The Michigan House of Representatives on Tuesday passed a package of legislation that aims to expand transparency to the governor's office and legislature.
"When I first got elected and started serving I was surprised to learn that my office wasn't part of the Freedom of Information Act," said Rep. Ed McBroom, R-Vulcan.
And in fact, most other states do subject the governor, lawmakers or both to FOIA. Michigan was ranked worse in the nation in a 2015 report from the Center for Public Integrity due in fact to these provisions.
What you'd get from his office is pretty dry, McBroom warned, but it was a basic level of scrutiny he believed should exist. And he found a counterpart with the same idea on the Democratic side of the chamber; Rep. Jeremy Moss, D-Southfield.
Together with a series of bipartisan partners, the two embarked on a legislative mission to expand citizen access to information.
Introduced in March, the bills would subject the Governor, Lieutenant Governor and executive office employees to the current Freedom of Information Act. They would establish a new, partially parallel act under which citizens could request records from lawmakers and name it the Legislative Open Records Act, or LORA.
LORA, which closely mirrors FOIA, would set up a LORA coordinator to handle legislative records requests. But there are differences between what a requestor can get under LORA. For instance, a citizen cannot obtain interactions between a lawmaker and a constituent, records in the sole custody of the Republican or Democratic caucuses or records on internal investigations.
And while the Governor and Lieutenant Governor would be subject to FOIA they would enjoy some specific exemptions. Their offices wouldn't have to share records about appointments, decisions to remove an official, decisions on commutations or pardons or budget recommendations.
McBroom said that most of the exemptions were necessary to keep away from constitutional conflicts on the legislative end, and to acknowledge some of the governor's unique duties on the executive side.
Moss said he had complied with FOIA requests as part of a local government, and opening up the legislature would bring a level of transparency to the legislature.
"What does it say of us when we don't even open ourselves up to the minimum amount of scrutiny from the public?" Moss asked.

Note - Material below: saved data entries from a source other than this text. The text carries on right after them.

Simulation summary

interstitial hydrogen close to the interface of m-HfO$_2$(001) with amorphous SiO$_2$ (6.3 Å into the amorphous SiO2 from interface 1, bonded to 1 O at charge +1, bonded to 1 Si at charge -1) was studied in hybrid DFT (HSE06) (remark: one site in one model), where its net spin moment (charge state +1) equals 0.00 μB, its length of the H atom's shortest bond, to O (charge state +1) equals 0.973 Å and its intrinsic atomic orbital (IAO) charge of the H atom (charge state +1) equals 0.46 e.
An N atom (in C8H24N4Ta; bonded to 2 C and Ta, and to Mo of the surface; N-C 1.46 to 1.47 Å, N-Ta 2.15 Å, N-surface Mo 2.27 Å) of reacted Ta(NMe2)5 (split into C8H24N4Ta (on Mo) and C2H6N (on Mo)) on bare Mo(110) (coverage 0.89 per nm²) was studied in RPBE ΔSCF on r2SCAN+rVV10 geometries (remark: its lab check passed, but had no case like this; other products may be lower), where its core-level N 1s binding energy (from the Fermi level, calibrated to one measured line) equals 398.97 eV.
Within PBEsol ΔSCF on r2SCAN+rVV10 geometries, an O atom (in C3H9O3Si; bonded to C and O; accepting an H bond from O) of the adsorbed product of the step O-SiMe3* + O3 → O-SiMe2(CH2-OOOH)* (earlier: SiMe3(NMe2) binds at O-H and loses NMe2 as HNMe2) on OH-terminated α-cristobalite SiO$_2$(101) bearing 4.9 single Si–OH groups per square nanometer (coverage 0.61 per nm²) (remark: not checked against measurements; the product may have lower forms) is found to have a core-level O 1s binding-energy shift (relative to O bonded to O in gaseous O3) of -2.24 eV.
the gas-phase reaction CrCl2 → CrCl + Cl was studied in CCSD(T)//PBE0-D3(BJ) (remark: a large T1 diagnostic), where its bond dissociation enthalpy at 298 K equals 386.5 kJ/mol.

Within PBE+D3(BJ), hexagonal NbMoS4 (space group P-6m2) (+0.75% [11-20] uniaxial strain) is found to have a volume per atom of 18.0 A^3/atom.
marcasite FeS2 ((001) plane strained biaxially by +3%, remaining dimensions unchanged) was studied in PBE, where its mean nearest-neighbour distance equals 2.272 angstrom, its minimum distance from S to its nearest neighbors equals 2.272 angstrom and its first-shell S bond distance (max.) equals 2.336 angstrom.
monoclinic PdCrO2 (space group C2/m) (biaxially strained by -1.5% in the (010) plane) was studied in PBE, where its DOS within ~0.4 eV of EF equals 0.284 states/eV per atom, its largest atomic spin magnetic moment equals 2.620 μB, its ΔE vs. the undeformed cell equals 6.552 meV per atom and its mean in-plane stress σ∥ (positive = tensile) equals -6.041 GPa. Measurements on unstrained PdCrO2 (delafossite, R-3m) find an ordered moment of 2.2 μB (single crystal, for Cr, 2 K, single-crystal neutron diffraction).
Mn3Cu3Sn2 (space group P4mm) was studied in PET-OMat-S (machine-learned potential), where its formation energy per atom equals 0.07 eV/atom.
Within PBEsol, LiBiO3 (space group R-3c) (-3% biaxial strain in the (0001) plane, other dimensions held) is found to have a theoretical smallest direct gap of 1.097 eV. Experiment gives unstrained LiBiO3 (Pccn) an optical gap of 1.7 eV (diffuse reflectance).
rhombohedral In7P5As2 (space group R3m) (biaxially strained by +1.5% in the (0001) plane) was studied in PBE+D3(BJ), where its volume per atom equals 27.2 A^3/atom.
monoclinic Hf3Nb2Cr3N8 (space group Pm) was studied in PBEsol, where its lattice parameter a equals 5.441 angstrom, its unit-cell edge length b equals 3.092 angstrom, its c equals 9.802 angstrom, its ρ_calc equals 10.15 g/cc, its mean nearest-neighbour distance equals 2.114 angstrom and its lattice angle β of the conventional cell equals 100.9 °.
A freestanding sheet of WHfTe4 (under an in-plane biaxial strain of +0.5%) was studied in MACE-MPA-0 (machine-learned potential) (remark: without LO-TO splitting), where its highest optical phonon frequency at Γ equals 202 cm^-1.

Rep. Lee Chatfield, R-Levering, said the exemptions for the governor and legislature were out of step with open records laws in other states. This was a fix, he said.
"I think we all know that Michigan's legislature and governor never should have been exempted in the first place," Chatfield said.
Most of the bills passed 100-6, though some passed on a slightly smaller margin. The six lawmakers who opposed many of the bills were Rep. Jon Bumstead, R-Newaygo; Rep. Brad Jacobsen, R-Oxford; Rep. Tim Kelly, R-Saginaw; Rep. Earl Poleski, R-Jackson; Rep. Phil Potvin, R-Cadillac; and Rep. Ken Yonker, R-Caledonia.
They head next to the Senate for consideration.
Common Cause Michigan, an advocacy group for government transparency, praised the House's action in a press release on Tuesday.
"The Michigan House has taken a good step forward in reforming the state's outdated open-records law. In the Flint water crisis, we have seen firsthand the disastrous consequences of what happens when the government is unaccountable and acts in secret," said Dan Farough, spokesman on behalf of Common Cause Michigan.